Defects will occur in buildings. It is one of the great certainties in construction, the equivalent of death and taxes in life more generally
Defining a defect
Generally a defect is
anything which renders the [works] unfit for the use for which it is intended, when used in a reasonable way and with reasonable care
The standard form construction and engineering contracts define defects differently:
- any defects shrinkages or other faults [appearing] within the relevant Rectification Period due to any failure of the Contractor to comply with his obligations under this Contract [JCT DB 2016 clause 2.35]
- a part of the works which is not in accordance with the Works Information, or a part of the works designed by the Contractor which is not in accordance with the applicable law or the Contractor’s design which the Project Manager has accepted [NEC3 clause 11.2(5)]

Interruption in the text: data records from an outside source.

Mg2Ti3Pd17Au6 [R-3m]
functional: r2SCAN
total magnetic moment per atom: 0.00 μB per atom

orthorhombic Cd2SiS4 [Pnma, No. 62]
functional: evGW0
theoretical energy gap: 3.24 eV

orthorhombic Ca2Si [Pnma]
functional: r2SCAN
mean atomic volume: 27.5 Å3/atom

monoclinic Gd2MgBe2Si2O10 [P21/c, No. 14]
functional: an estimate of Ce³⁺'s light (r2SCAN+U ΔSCF and a learned potential's force constants, scaled to measurement)
estimated Ce³⁺ 5d→4f emission energy: 3.16 eV

Ni11V8O32 [P-1]
functional: r2SCAN+U
mass per unit volume: 4.71 g cm⁻³
decomposition energy ΔEd (compound minus competing phases): 39 meV atom⁻¹
total density of states (TDOS) at EF: 0.21 per eV per atom

orthorhombic Sc5Ni3 [Pnma, No. 62]
functional: r2SCAN
total magnetic moment per atom: 0.00 μB per atom

Zn16SnSi15N32 [P1]
functional: r2SCANh
theoretical energy gap: 4.40 eV

MgAl2Te4 [R-3m], (0001) surface
functional: r2SCAN+rVV10
IP: 4.66 eV

hexagonal Zr2W3Re (10-10) surface [P63/mmc, No. 194]
functional: r2SCAN
surface energy σ: 2.96 J/m^2

monoclinic MgAs2O6 [C2/c, No. 15]
functional: HSE06
mean atomic volume: 12.9 Å3/atom

orthorhombic WMo [Cmme, No. 67]
functional: PBEsol
K0: 302 GPa

zinc-blende RuC
functional: HSE06
theoretical Eg (direct): 1.78 eV
theoretical fundamental gap including spin–orbit effects: 1.28 eV
mass per unit volume: 8.23 g cm⁻³
decomposition energy ΔEd (compound minus competing phases): 373 meV atom⁻¹

tetragonal SrPd2As2 [P4/nmm, No. 129]
functional: r2SCAN
mean atomic volume: 20.0 Å3/atom

monoclinic KLiCu2Si4O12 [C2/m, No. 12]
functional: HSEsol
ΔEf: -2.23 eV/atom

tetragonal Hf2CuBi2 [I4/mmm, No. 139]
functional: r2SCAN+rVV10
remark: the magnetic order is undecided
total magnetic moment per atom: 0.00 μB per atom

tetragonal ThCu2Zn2 [I4/mmm, No. 139]
functional: r2SCAN
K0: 104 GPa

monoclinic Al2Ge5O13 [P2/m, No. 10], interstitial H
functional: the study of a defect in DD-RSH-CAM (with r2SCAN+rVV10's lattice and size correction)
DD-RSH-CAM acceptor ionisation energy of the defect, measured from the valence band edge: 5.64 eV
distance of the deepest charge transition level from the closer band edge, calculated with DD-RSH-CAM: 0.17 eV
Hi donor transition level below the CBM, calculated with DD-RSH-CAM: 0.17 eV
DD-RSH-CAM formation energy of H_i⁺ at the VBM referenced to H2 gas: -3.27 eV

Rb12Zn17GeS24 [C2]
functional: r2SCAN
total magnetic moment per atom: 0.00 μB per atom

orthorhombic Tm2BeO4 (101) surface [Pnma, No. 62]
functional: r2SCAN
surface energy σ: 1.31 J/m^2

triclinic MnFe2HfSb(PO4)6 [P1, No. 1]
functional: r2SCAN+U
shear modulus G: 37 GPa
modulus of elasticity in tension: 99 GPa

Zr5N6 [C2/m], interstitial He
functional: r2SCAN
binding energy of an extra helium atom to the host lattice: -0.64 eV
ΔV_rel(He_i): 1.7 Å3
change in total magnetic moment of the cell on adding one He atom: 0.00 μB

tetragonal Mg3Rh4Hg2H [I4/mmm, No. 139]
functional: r2SCAN
mass per unit volume: 9.91 g cm⁻³
decomposition energy ΔEd (compound minus competing phases): 51 meV atom⁻¹
cohesive energy per atom: 3.31 eV/atom
total density of states (TDOS) at EF: 0.41 per eV per atom

tetragonal Co2AlTe [I4/mmm, No. 139]
functional: r2SCAN
mean atomic volume: 17.0 Å3/atom

monoclinic LiCuZnSiS4 (010) surface [Pc, No. 7]
functional: r2SCAN
surface energy σ: 0.36 J/m^2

- any defect in or damage to any part of the Works and which arises either from any defective materials, workmanship or design or from any act or omission of the Contractor during the defects period except where the defects arose from designs provided by the Purchaser or Engineer in relation to which the Contractor disclaimed responsibility under clause 13.3 [MF/1 rev 6 clause 36.2]
Types of defect
There are two types of defect: patent and latent.
- Patent defects are defects that are visible or capable of being discovered (observed and observable).
- Latent defects are not reasonably discoverable and often come to come to light after completion and even after the defects period.
The next post considers when those defects can be resolved by the parties.
Quote at top from article by Harrison Consult quoting Professor Anthony Lavers. Definition of a defect from Yarmouth v France (1887) 19 QBD 647. See also Tate v Latham  1 QB 502 where a defect meant the absence of an item essential to complete the works – even if the works were operable without the item.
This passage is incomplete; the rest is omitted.